I want to pause and think about what that means. Okay, that's a warning. In fact, as a consequence of that warning, a number of people have come up to me in the last year and said, "You know, I get this. This is a wake-up call, and it's made me really rethink my life, but what can I do with others to stop global warming?" That's really what I want to talk about today.

First of all, let's just step back and review how we got here because the actual story about global warming, in spite of all the confusion and the skepticism and the this and that, is actually very, very simple. It's this simple.

That's the Earth and the sun. The Earth's thickness, if it was an apple, the atmosphere surrounding the Earth would be the thickness of the skin around that apple. For the last 120 years we've been burning coal in our power plants and gasoline in our cars, and we've been pumping billions and billions and billions of tons of carbon dioxide into the atmosphere.

CO2 and other gases are well-known heat-trapping gases—they let in the sunlight, they don't let out the radiated heat. So the very simple science of global warming is "thicker blanket, warmer planet." Thicker blanket, warmer planet. It's really that simple.

Scientists have been desperately trying for the last 30 years to come up with some other explanation for why the planet's heating up so fast, and they can't because there isn't one. It's not solar sunspots, it's not volcanic activity. This simple story—thicker blanket, warmer planet—explains the data with really frightening elegance.
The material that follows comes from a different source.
0.99, 0.9131], ["O", 0.831, 0.6922, 0.6681], ["O", 0.5195, 0.2982, 0.8499], ["O", 0.887, 0.2355, 0.7718], ["Ti", 0.815, 0.9972, 0.9372], ["Ti", 0.0276, 0.4273, 0.7717], ["O", 0.1568, 0.7286, 0.8913], ["O", 0.8929, 0.2469, 0.868], ["O", 0.0163, 0.4921, 0.9589], ["O", 0.3451, 0.6438, 0.6645], ["O", 0.1781, 0.3192, 0.9591], ["O", 0.9652, 0.3, 0.7117], ["O", 0.5245, 0.5001, 0.9595], ["O", 0.1335, 0.2935, 0.6684], ["O", 0.3054, 0.1335, 0.6674], ["O", 0.0739, 0.2189, 0.8254], ["Pr", 0.2355, 0.5102, 0.9248], ["O", 0.7791, 0.3912, 0.8414], ["Ti", 0.5002, 0.6366, 0.68], ["Ti", 0.8277, 0.8288, 0.691], ["Ti", 0.4487, 0.3668, 0.8795], ["O", 0.3951, 0.5796, 0.7157], ["O", 0.5795, 0.5435, 0.872], ["O", 0.8009, 0.8271, 0.8256], ["O", 0.391, 0.9892, 0.8551], ["Pr", 0.0565, 0.1339, 0.7773], ["Pr", 0.8308, 0.5676, 0.716], ["O", 0.647, 0.6731, 0.713], ["O", 0.5504, 0.3048, 0.9074], ["O", 0.8408, 0.8829, 0.9084]]}, "structure_after_r2scan": {"lattice_angstrom": [[9.567, 5.524, 0.0], [-9.567, 5.524, 0.0], [0.0, 0.0, 44.835]], "sites_fractional": [["Ga", 0.9925, 0.4974, 0.6276], ["Ga", 0.162, 0.8304, 0.6265], ["Ga", 0.9927, 0.9962, 0.6268], ["Ga", 0.1593, 0.3276, 0.6268], ["Ga", 0.3293, 0.6612, 0.6248], ["Ga", 0.3262, 0.1611, 0.625], ["Ga", 0.4947, 0.4927, 0.6225], ["Ga", 0.6601, 0.8292, 0.6258], ["Ga", 0.4927, 0.9955, 0.6273], ["Ga", 0.6626, 0.3323, 0.6255], ["Ga", 0.8271, 0.6674, 0.6272], ["Ga", 0.8268, 0.1613, 0.6228], ["N", 0.1607, 0.6615, 0.6126], ["N", 0.328, 0.9956, 0.6114], ["N", 0.1585, 0.162, 0.6118], ["N", 0.3252, 0.4916, 0.6108], ["N", 0.4952, 0.8311, 0.6116], ["N", 0.495, 0.3259, 0.6109],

It also tells us what we've got to do if we want to stop this warming, we've got to thin out the blanket, and that means we've got to stop pumping carbon dioxide into the atmosphere, we've got to stop burning coal and natural gas in our power plants, and we've got to stop burning gasoline in our cars. We've got to transition to a 100 percent renewable economy, electric vehicles, and we've got to do it very fast.
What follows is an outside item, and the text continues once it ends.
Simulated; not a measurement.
{"material": "amorphous Ti₈₃Si₁₇ oxide", "family": "optical oxide films and glasses", "design": {"base": "Ti", "second": "Si", "second_percent": 17, "third": null, "third_percent": 0, "fourth": null, "fourth_percent": 0}, "nominal_atomic_percent": {"O": 66.67, "Si": 5.67, "Ti": 27.67}, "method": "One cell of this glass, which learned potentials quenched from the melt and DFT then relaxed. One cell's values scatter about the glass's. Springs kept the hot anions from pairing. So fast a quench leaves more disorder than a real glass has, and the composition may really crystallise or unmix. VASP then calculated the cells in r²SCAN+rVV10 at one k-point, without spin. A cell counts as relaxed if no force is over 0.15 eV/Å. A learned potential proposes how the ions follow a strain or a field, and directions in which it slides are pinned. That can leave one cell's modulus a fifth too high. The moduli are Voigt's averages, an upper bound. Neighbours are counted within 1.32 times the cation's usual distance to its three nearest anions, and their means are over the cations. The mean bond length averages each kind of bond's median. The formation energy is from the elements' crystals and molecules, whose runs had their own cutoff and k-meshes, with no correction. The electrons' responses are plain r²SCAN's. The spectrum is of independent electrons on a finer mesh, with the empty bands raised by HSE06's shift. Tauc's line is fitted where α is 30,000 to 200,000 per cm, and no gap is given where it ends well below the cells' lowest transitions. The index is at 633 nm, from ε∞ in a finite field, with that spectrum's dispersion.", "check_against_measurements": {"summary": "Against measurements on dense films and bulk glasses of oxides and oxynitrides, this method's mean error, and its root-mean-square error in a change, were: density 1% low and 5% (45 cases); Young's modulus 18% low and 21% (29 cases); index 1% high and 3% (34 cases); dielectric constant κ 3% low and 37% (76 cases); Tauc gap 13% low and 23% (31 cases, and 1 with no value). Over amorphous materials of all sorts, they were 1% high and 2% for 50 bond lengths, and 1% high and 13% for 53 coordination numbers. No formation energy or thermal conductivity was compared.", "properties": {"density": {"bar": "met", "least_change_taken_as_resolved": "12%"}, "Young's modulus": {"bar": "missed, with an error in a change of 21% (23% among films), against a bar of 11% and 64% for predicting no change", "least_change_taken_as_resolved": "26%"}, "refractive index": {"bar": "missed, with an error in a change of 4.1% among films, against a bar of 3.5% and 19% for predicting no change", "least_change_taken_as_resolved": "7%"}, "dielectric constant κ": {"bar": "missed, with an error in a change of 37% (45% among films), against a bar of 15% and 90% for predicting no change", "least_change_taken_as_resolved": "57%"}, "Tauc gap": {"bar": "missed, with an error in a change of 23%, against a bar of 9% and 39% for predicting no change", "least_change_taken_as_resolved": "26%"}, "mean bond length": {"bar": "missed, with an error in a change of 2.7% among films, against a bar of 2% and 22% for predicting no change", "least_change_taken_as_resolved": "4%"}, "mean coordination number": {"bar": "missed, with an error in a change of 13% (15% among films), against a bar of 10% and 69% for predicting no change", "least_change_taken_as_resolved": "17%"}}}, "atoms_in_the_cell": {"O": 66, "Si": 5, "Ti": 28}, "density_g_per_cm3": 3.575, "youngs_modulus_gpa": 112.754, "mean_coordination": 5.182, "mean_bond_length_angstrom": 1.892, "formation_energy_ev_per_atom": -3.22, "bulk_modulus_gpa": 89.536, "shear_modulus_gpa": 43.699, "failures": [], "structure_from_the_learned_potential": {"cubic_cell_side_angstrom": 10.53, "positions_angstrom": {"O": [[0.562, 8.739, 9.345], [9.387, 7.496, 8.0], [3.326, 9.344, 8.594], [2.664, 7.113, 9.844], [4.14, 1.235, 4.228], [3.321, 9.496, 0.554], [7.222, 0.911, 7.837], [9.162, 1.009, 3.171], [2.658, 5.591, 3.697], [9.474, 6.438, 2.937], [3.273, 4.725, 0.267], [2.667, 0.47, 2.513], [1.175, 5.949, 8.364], [5.714, 0.036, 10.155], [5.142, 5.443, 2.63], [5.644, 3.737, 10.111], [8.236, 3.466, 4.128], [7.048, 7.928, 2.175], [3.618, 8.526, 4.135], [1.171, 2.238, 4.042], [0.546, 4.472, 4.913], [0.671, 3.544, 10.173], [1.034, 3.114, 7.456], [4.271, 1.232, 8.169], [1.315, 8.359, 2.274], [3.749, 2.075, 0.278], [10.491, 0.642, 0.815], [6.498, 0.883, 5.14], [1.166, 7.319, 4.986], [3.227, 7.747, 6.829], [9.275, 1.896, 5.876], [7.72, 10.266, 1.139], [3.082, 3.404, 2.572], [5.794, 3.585, 6.807], [5.318, 7.911, 10.379], [0.811, 8.892, 6.933], [3.623, 7.346, 1.675], [8.409, 9.367, 9.282], [7.712, 4.417, 1.465], [9.928, 0.838, 8.572], [9.013, 7.312, 5.452], [4.444, 9.992, 6.117], [9.099, 9.761, 6.343], [5.621, 3.595, 4.228], [2.58, 5.365, 6.343], [1.407, 5.54, 1.631], [7.975, 2.017, 10.33], [4.823, 5.822, 8.34], [10.219, 3.74, 2.615], [2.053, 0.778, 6.363], [1.971, 1.156, 9.244], [9.544, 5.131, 6.931], [9.556, 8.407, 1.018], [6.587, 8.697, 4.684], [5.136, 9.841, 2.523], [7.199, 6.313, 7.204], [3.54, 2.949, 6.079], [5.765, 2.142, 1.947], [3.434, 3.644, 8.538], [4.83, 5.85, 5.342], [7.567, 6.732, 9.902], [9.265, 8.997, 3.579], [10.302, 6.253, 0.015], [1.059, 9.968, 4.362], [5.706, 8.482, 7.773], [7.228, 5.838, 4.041]], "Si": [[5.721, 5.218, 4.134], [3.726, 7.967, 0.15], [4.055, 3.514, 10.025], [4.245, 8.939, 7.3], [8.746, 6.518, 6.852]], "Ti": [[8.016, 0.712, 6.238], [9.089, 7.578, 9.881], [6.183, 9.151, 1.213], [0.151, 7.062, 1.75], [3.995, 1.871, 2.332], [2.183, 0.834, 4.561], [2.591, 2.06, 7.484], [6.816, 3.028, 0.765], [2.898, 6.837, 5.14], [1.325, 5.183, 10.175], [3.82, 0.432, 9.635], [4.327, 4.672, 7.0], [1.735, 7.812, 8.315], [5.29, 2.411, 5.509], [2.908, 9.143, 2.5], [10.529, 8.72, 5.189], [0.36, 1.655, 9.9], [9.959, 9.6, 8.073], [9.695, 2.379, 4.15], [0.791, 4.721, 6.779], [9.36, 10.187, 1.924], [8.608, 4.743, 2.956], [5.277, 9.89, 4.492], [1.34, 4.09, 3.375], [7.428, 0.427, 9.572], [3.466, 5.492, 2.042], [7.907, 7.721, 3.82], [6.194, 6.929, 8.604]]}}, "structure_relaxed_by_dft": {"cubic_cell_side_angstrom": 10.562, "positions_angstrom": {"O": [[0.565, 8.774, 9.374], [9.411, 7.518, 8.034], [3.342, 9.371, 8.615], [2.659, 7.144, 9.87], [4.156, 1.244, 4.236], [3.343, 9.521, 0.547], [7.262, 0.918, 7.859], [9.165, 1.009, 3.157], [2.673, 5.625, 3.705], [9.506, 6.452, 2.944], [3.263, 4.736, 0.262], [2.671, 0.442, 2.549], [1.182, 5.981, 8.38], [5.716, 0.026, 10.169], [5.138, 5.459, 2.638], [5.643, 3.747, 10.174], [8.317, 3.497, 4.2], [7.061, 7.926, 2.185], [3.597, 8.575, 4.156], [1.176, 2.26, 4.075], [0.563, 4.527, 4.906], [0.679, 3.57, 10.161], [1.081, 3.133, 7.417], [4.293, 1.237, 8.2], [1.322, 8.389, 2.328], [3.741, 2.077, 0.282], [10.492, 0.652, 0.792], [6.519, 0.9, 5.149], [1.165, 7.359, 5.007], [3.233, 7.767, 6.848], [9.334, 1.845, 5.874], [7.721, 10.282, 1.139], [3.085, 3.425, 2.574], [5.829, 3.614, 6.823], [5.332, 7.919, 10.409], [0.801, 8.913, 6.957], [3.625, 7.364, 1.668], [8.463, 9.425, 9.317], [7.725, 4.405, 1.511], [9.992, 0.861, 8.585], [9.013, 7.335, 5.478], [4.508, 9.997, 6.146], [9.104, 9.771, 6.385], [5.669, 3.612, 4.236], [2.595, 5.388, 6.354], [1.4, 5.55, 1.644], [7.957, 2.004, 10.376], [4.819, 5.834, 8.377], [10.251, 3.738, 2.618], [2.164, 0.762, 6.36], [1.984, 1.163, 9.258], [9.594, 5.16, 6.939], [9.598, 8.446, 1.028], [6.611, 8.749, 4.679], [5.153, 9.841, 2.533], [7.22, 6.309, 7.244], [3.587, 2.98, 6.099], [5.762, 2.131, 1.958], [3.458, 3.642, 8.561], [4.841, 5.865, 5.351], [7.601, 6.777, 9.944], [9.28, 9.008, 3.585], [10.358, 6.311, 0.021], [0.953, 10.058, 4.424], [5.72, 8.471, 7.816], [7.246, 5.856, 4.046]], "Si": [[5.737, 5.24, 4.141], [3.738, 7.985, 0.138], [4.052, 3.518, 10.061], [4.265, 8.946, 7.326], [8.766, 6.535, 6.886]], "Ti": [[8.038, 0.698, 6.256], [9.124, 7.619, 9.913], [6.202, 9.151, 1.222], [0.155, 7.101, 1.773], [3.997, 1.88, 2.35], [2.162, 0.819, 4.548], [2.616, 2.062, 7.494], [6.824, 3.03, 0.783], [2.892, 6.865, 5.152], [1.322, 5.216, 10.2], [3.826, 0.432, 9.664], [4.345, 4.688, 7.019], [1.73, 7.834, 8.323], [5.321, 2.439, 5.523], [2.943, 9.147, 2.496], [10.521, 8.74, 5.213], [0.374, 1.666, 9.921], [10.0, 9.651, 8.107], [9.733, 2.355, 4.154], [0.811, 4.752, 6.775], [9.373, 10.208, 1.912], [8.651, 4.75, 2.982], [5.304, 9.958, 4.512], [1.341, 4.122, 3.372], [7.43, 0.423, 9.602], [3.465, 5.504, 2.041], [7.919, 7.739, 3.836], [6.211, 6.92, 8.646]]}}, "run_times": ["melt and quench on the learned potential PET-MAD-S 1.6 (with VASP's single points, to correct its pressure), 6 runs (99 to 102 atoms): 6,396 to 9,887 s each on 4 vCPUs (AMD EPYC).", "r²SCAN+rVV10 relaxation in VASP, 6 runs (99 to 102 atoms): 809 to 4,167 s each on 16 vCPUs (AMD EPYC, Intel Xeon).", "r²SCAN response to a field in VASP, 4 runs (99 to 102 atoms): 723 to 3,386 s each on 16 vCPUs (AMD EPYC, Intel Xeon).", "r²SCAN+rVV10 force constants in VASP, 4 runs (99 to 102 atoms): 733 to 1,431 s each on 16 vCPUs (AMD EPYC).", "r²SCAN+rVV10 elastic constants in VASP, 6 runs (99 to 102 atoms): 1,679 to 3,418 s each on 16 vCPUs (AMD EPYC).", "HSE06 levels in VASP, 4 runs (99 to 102 atoms): 245 to 322 s each on 16 vCPUs (AMD EPYC, Intel Xeon).", "r²SCAN optical spectrum in VASP, 4 runs (99 to 102 atoms): 316 to 838 s each on 16 vCPUs (AMD EPYC, Intel Xeon).", "r²SCAN response to a field in VASP (again, by damped steps, as the Born charges had missed their sum rule) (102 atoms): 7,454 s on 16 vCPUs (AMD EPYC)."]}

I want to show you one more picture to put in context the brick wall that is defining this extraordinary moment in which we live. Now I'm going to take you back 10,000 years in this picture.

On the far left, this is the beginning of human civilization. This is when we first began to domesticate animals, animal husbandry, 6,000 years ago; those were the first cities in Babylon and Ur. Right here, at the end of this blue uptick here, right there at the tip of that, that's 2008. That's the introduction of the iPhone, the smartphone. All of human history is compressed in this 10,000 years. That's how long we've been actually inventing civilization, and that blue line shows what has happened to global average temperatures over that time, what the climate was like.

We've got good data on this—ice cores, pollen cores, tree rings—so we actually have a really good sense of what it was like. It has been incredibly stable. Humans have been the beneficiaries of an incredibly stable climate. It hasn't varied much at all on a century scale, and over that whole time period it has barely gone up 0.5°F in either direction off the average, until now.

That vertical spike there, that's the 120-year period, compressed as it should be on this graph. Actually, there's that half-degree warming we got in just three years.

What does it mean to solve climate? I can see there are a lot of grim faces in the room. This is pretty depressing stuff, and you're awake to it. Thanks for doing that, most people don't want to be.

What does it mean to solve climate? That means that if we get everything right, we work really hard, that because of the heating that's already in the system, that's where we're going to wind up, another 0.5°F, another 1°F warming, pushing us up to 3°F.

That means we're going to see more of what we've been seeing—it's challenging—but that leaves us a recognizable planet. It's challenging, but it's not devastating. We can survive that. We can thrive in that sort of a world.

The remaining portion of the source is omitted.